For lunch, I got a “Woody Allen” from Carnegie Deli: A monstrous pile of pastrami with a couple of pieces of bread to hold it together and some sauce to lubricate all that meal down your throat. It’s a typical New York place, with the autographed headshots of celebrities lining the walls, and people with attitude serving you. Couldn’t have asked for anything better. Half way through the sandwich the stomach cramps started and my body was wondering what post-apocalyptic situation had transpired in which the only food left was pastrami.
Lunch time in Manhattan should be its own tourist attraction. 1.6 million people need to be fed at least three times every day in a (relatively) tiny area. You can be at Central Park at 11 AM and see people eating. Walk south for an hour, and watch people eating on every corner. Hop in the subway and get out at the southern tip, and people are still eating. How does all that food get distributed? My god, there must be thousands of stores, restaurants, streets carts, and other food vendors in Manhattan. Assuming that most of these vendors need to restock daily, and ignoring the production of the food, my brain spins trying to imagine all the trucks with delivery schedules and boxes of food. How does it stay fresh? How do you have time to deliver? It’s like Santa trying to deliver gifts to all the children on christmas eve, it’s a logistical magic trick!
Then there’s the water. I bent over to drink a sip of water from the water fountain in the Public Library. How did that water get to that fountain? Where did it come from? 1.6 million people drinking about a gallon of water every day, apart from showering, cleaning, cooking, and waste. Just how big is that reservoir? How have New Yorkers not drank all the water in the ti-state region by now?
Anywho, my stomach was hurtin’ from all that pastrami, and I needed to walk it off. Down Fifth Avenue I went, careful to stay away from the sunny side of the street. Considering the improbability of actually seeing the sun in the slot canyon that is Manhattan, it wasn’t very hard to do.

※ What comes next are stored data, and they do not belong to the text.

{"compound": "InSn", "space_group": "P4/mmm, tetragonal", "system": "+2% uniaxial strain along [100]", "method": "HSE06", "remark": "doubtful: the k-mesh, or the interpolation on it, may be too coarse", "strain energy E_s [meV/atom]": 2.702, "uniaxial stress σ (positive in tension) [GPa]": 1.411}
{"compound": "NaHS", "space_group": "I4/m, tetragonal", "system": "-1.2% biaxial strain in the (001) plane", "method": "r²SCAN", "strain energy E_s [meV/atom]": 0.720, "average of the two in-plane principal stresses (tension taken as positive) [GPa]": -0.578}
{"compound": "Mg2Cd2HgSeTe4", "space_group": "Cm, monoclinic", "system": "-3% biaxial strain in the (010) plane", "method": "r²SCAN", "strain energy E_s [meV/atom]": 11.99, "average of the two in-plane principal stresses (tension taken as positive) [GPa]": -1.903}
{"compound": "CaWO4", "space_group": "I41/a, tetragonal", "system": "+1% uniaxial strain along [001]", "method": "MACE-MPA-0 (machine-learned potential)", "strain energy E_s [meV/atom]": 0.367, "uniaxial stress σ (positive in tension) [GPa]": 0.863}
{"compound": "SrMg3SnN4", "space_group": "Cm", "system": "+1.5% biaxial strain in the (001) plane", "method": "r²SCAN", "strain energy E_s [meV/atom]": 3.173, "average of the two in-plane principal stresses (tension taken as positive) [GPa]": 2.312}
{"compound": "BaSiN2", "space_group": "I-42d, tetragonal", "system": "+1.6% biaxial strain in the (110) plane", "method": "SOGGA11", "strain energy E_s [meV/atom]": 2.846, "average of the two in-plane principal stresses (tension taken as positive) [GPa]": 2.150}
{"compound": "scheelite-type CaMoO4", "space_group": "I41/a", "system": "+3% biaxial strain in the (110) plane", "method": "r²SCAN", "strain energy E_s [meV/atom]": 9.983, "average of the two in-plane principal stresses (tension taken as positive) [GPa]": 3.940}
{"compound": "SiSn", "space_group": "P-6m2, hexagonal", "system": "+2% biaxial strain in the (0001) plane, other dimensions held", "method": "PET-OMAD-S (machine-learned potential)", "strain energy E_s [meV/atom]": 8.980, "average of the two in-plane principal stresses (tension taken as positive) [GPa]": 2.561}
{"compound": "Cu2Al3", "space_group": "P-3m1", "system": "+2% uniaxial strain along [11-20]", "method": "EAM (force field)", "strain energy E_s [meV/atom]": 4.767, "uniaxial stress σ (positive in tension) [GPa]": 5.700}
{"compound": "tetragonal ZrO2", "system": "+1.5% shear strain between [100] and [001]", "method": "PBEsol", "strain energy E_s [meV/atom]": 0.287, "shear stress component [GPa]": 0.471}
{"compound": "Cs2Na2Mg4SbAs3", "space_group": "I4mm", "system": "-3.6% biaxial strain in the (001) plane, other dimensions held", "method": "PBEsol", "strain energy E_s [meV/atom]": 17.01, "average of the two in-plane principal stresses (tension taken as positive) [GPa]": -2.764}
{"compound": "Sr2HgO2Cl2", "space_group": "C2/m, monoclinic", "system": "-1% biaxial strain in the (001) plane", "method": "PBEsol", "strain energy E_s [meV/atom]": 0.442, "average of the two in-plane principal stresses (tension taken as positive) [GPa]": -0.370}
{"compound": "Ga2AlN2P", "space_group": "Imm2", "system": "+1.5% biaxial strain in the (100) plane", "method": "r²SCAN+D4", "strain energy E_s [meV/atom]": 6.385, "average of the two in-plane principal stresses (tension taken as positive) [GPa]": 5.049}
{"compound": "SnSiGe2", "space_group": "P-4m2, tetragonal", "system": "-2.25% biaxial strain in the (001) plane, other dimensions held", "method": "SCAN", "strain energy E_s [meV/atom]": 13.37, "average of the two in-plane principal stresses (tension taken as positive) [GPa]": -3.991}
{"compound": "Ca4OS3", "space_group": "Pmn21, orthorhombic", "system": "+2.4% shear strain between [100] and [010]", "method": "BEEF-vdW", "strain energy E_s [meV/atom]": 0.195, "shear stress component [GPa]": 0.099}
{"compound": "NiAs-type ScTe", "space_group": "P63/mmc", "system": "-2% uniaxial strain along [1-100]", "method": "LDA", "remark": "doubtful", "strain energy E_s [meV/atom]": 2.383}
{"compound": "RbTlCuAuI4", "space_group": "C2", "system": "+0.5% uniaxial strain along [100]", "method": "rev-vdW-DF2", "strain energy E_s [meV/atom]": 0.067, "uniaxial stress σ (positive in tension) [GPa]": 0.128}
{"compound": "Al2BAs3", "space_group": "P3m1, trigonal", "system": "+1% uniaxial strain along [0001], other dimensions held", "method": "N12", "strain energy E_s [meV/atom]": 1.119, "uniaxial stress σ (positive in tension) [GPa]": 1.971}
{"compound": "GeC", "space_group": "R-3m, rhombohedral", "system": "+3% biaxial strain in the (10-10) plane, other dimensions held", "method": "GFN1-xTB (tight binding)", "strain energy E_s [meV/atom]": 24.98, "average of the two in-plane principal stresses (tension taken as positive) [GPa]": 9.502}
{"compound": "MnP-type PdSi", "system": "-3.6% biaxial strain in the (100) plane", "method": "PET-OMat-S (machine-learned potential)", "strain energy E_s [meV/atom]": 25.07, "average of the two in-plane principal stresses (tension taken as positive) [GPa]": -7.640}
{"compound": "WSe3", "space_group": "Pm-3m, cubic", "system": "+2.4% biaxial strain in the (001) plane, other dimensions held", "method": "SOGGA11", "remark": "doubtful", "strain energy E_s [meV/atom]": 18.44}
{"compound": "InGa5Sb6", "space_group": "R3, rhombohedral", "system": "-2% biaxial strain in the (0001) plane", "method": "r²SCAN", "strain energy E_s [meV/atom]": 9.544, "average of the two in-plane principal stresses (tension taken as positive) [GPa]": -2.668}
{"compound": "MgCd2S2Se", "space_group": "I-4m2, tetragonal", "system": "+2.4% biaxial strain in the (001) plane, other dimensions held", "method": "r²SCAN", "strain energy E_s [meV/atom]": 10.00, "average of the two in-plane principal stresses (tension taken as positive) [GPa]": 2.691}
{"compound": "Al2SiS", "space_group": "I-42d, tetragonal", "system": "+2% uniaxial strain along [100], other dimensions held", "method": "PBEsol", "strain energy E_s [meV/atom]": 2.381, "uniaxial stress σ (positive in tension) [GPa]": 1.888}
{"compound": "Ga2Al2N3P", "space_group": "P3m1, trigonal", "system": "-0.8% biaxial strain in the (0001) plane", "method": "PET-OMat-S (machine-learned potential)", "strain energy E_s [meV/atom]": 1.394, "average of the two in-plane principal stresses (tension taken as positive) [GPa]": -2.169}
{"compound": "211 MAX phase V2AlC", "system": "-1% biaxial strain in the (11-20) plane", "method": "MACE-MPA-0 (machine-learned potential)", "strain energy E_s [meV/atom]": 2.585, "average of the two in-plane principal stresses (tension taken as positive) [GPa]": -3.459}
{"compound": "In2AlGaP3As", "space_group": "Cm", "system": "+1% biaxial strain in the (010) plane, other dimensions held", "method": "PBEsol", "strain energy E_s [meV/atom]": 2.469, "average of the two in-plane principal stresses (tension taken as positive) [GPa]": 1.662}
{"compound": "Si3GeSn2", "space_group": "I-4m2, tetragonal", "system": "+1% biaxial strain in the (001) plane", "method": "PET-OMAD-S (machine-learned potential)", "strain energy E_s [meV/atom]": 1.409, "average of the two in-plane principal stresses (tension taken as positive) [GPa]": 0.890}
{"compound": "Au3Cu5", "space_group": "Cmmm, orthorhombic", "system": "+1.2% biaxial strain in the (001) plane", "method": "EAM (force field)", "strain energy E_s [meV/atom]": 1.686, "average of the two in-plane principal stresses (tension taken as positive) [GPa]": 1.619}
{"compound": "MnP-type PtGe", "space_group": "Pnma, orthorhombic", "system": "+0.75% biaxial strain in the (100) plane", "method": "SevenNet-0 (machine-learned potential)", "strain energy E_s [meV/atom]": 0.484, "average of the two in-plane principal stresses (tension taken as positive) [GPa]": 0.596}
{"compound": "YScAlN3", "space_group": "P3m1, trigonal", "system": "+0.8% uniaxial strain along [1-100]", "method": "rev-vdW-DF2", "strain energy E_s [meV/atom]": 0.582, "uniaxial stress σ (positive in tension) [GPa]": 2.125}
{"compound": "AlSiCN", "space_group": "P3m1", "system": "+3% biaxial strain in the (11-20) plane, other dimensions held", "method": "LDA", "strain energy E_s [meV/atom]": 28.87, "average of the two in-plane principal stresses (tension taken as positive) [GPa]": 14.52}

DFT results

Compound  Symmetry  Theory  Result
V4Fe5Al  P4/mmm  r2SCAN meta-GGA  field gradient Vzz (Al) -0.95 ×10²¹ V/m²; field gradient's asymmetry (Al) 0.00; quadrupole coupling size (Al) 3.38 MHz; highest NQR line (Al) 1.01 MHz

I have mixed feelings about traveling alone. On the one hand, having complete freedom over my schedule is freeing, on the other, it can get lonely. Yesterday was the former. Walking around aimlessly, my mind drifts in and out of consciousness, prompted by its visual stimuli. These few days in New York have been really helpful for me. You see, my brain operates like Wario from Mario Kart 64. It’s slow to start, but when it starts, it moves with the inertia of a freight train. That is, it takes a bit of effort for me to commit to a task. However, once the commitment is made and the motivation budgeted, context switching becomes really expensive. This modus operandi lends itself to bouts of forgetfulness and single-mindedness. Just ask my Mom to tell you stories of me getting onto the school bus and leaving my bag on the street, or stories of walking into a lunch joint at 10:30 in the morning and wondering where people are.
New York has restarted my brain. Sure, I get excited about work after doing a demo and I’ll wanna sit at a Starbucks and crank some code out, but the Starbucks’ in Manhattan don’t have seating, and meeting people usually involves public transportation across the boroughs, a task I’m very inefficient at. All of which involves me walking a lot (Averaging 7 miles a day). I left San Francisco concerned, and I haven’t had a chance to dwell in New York.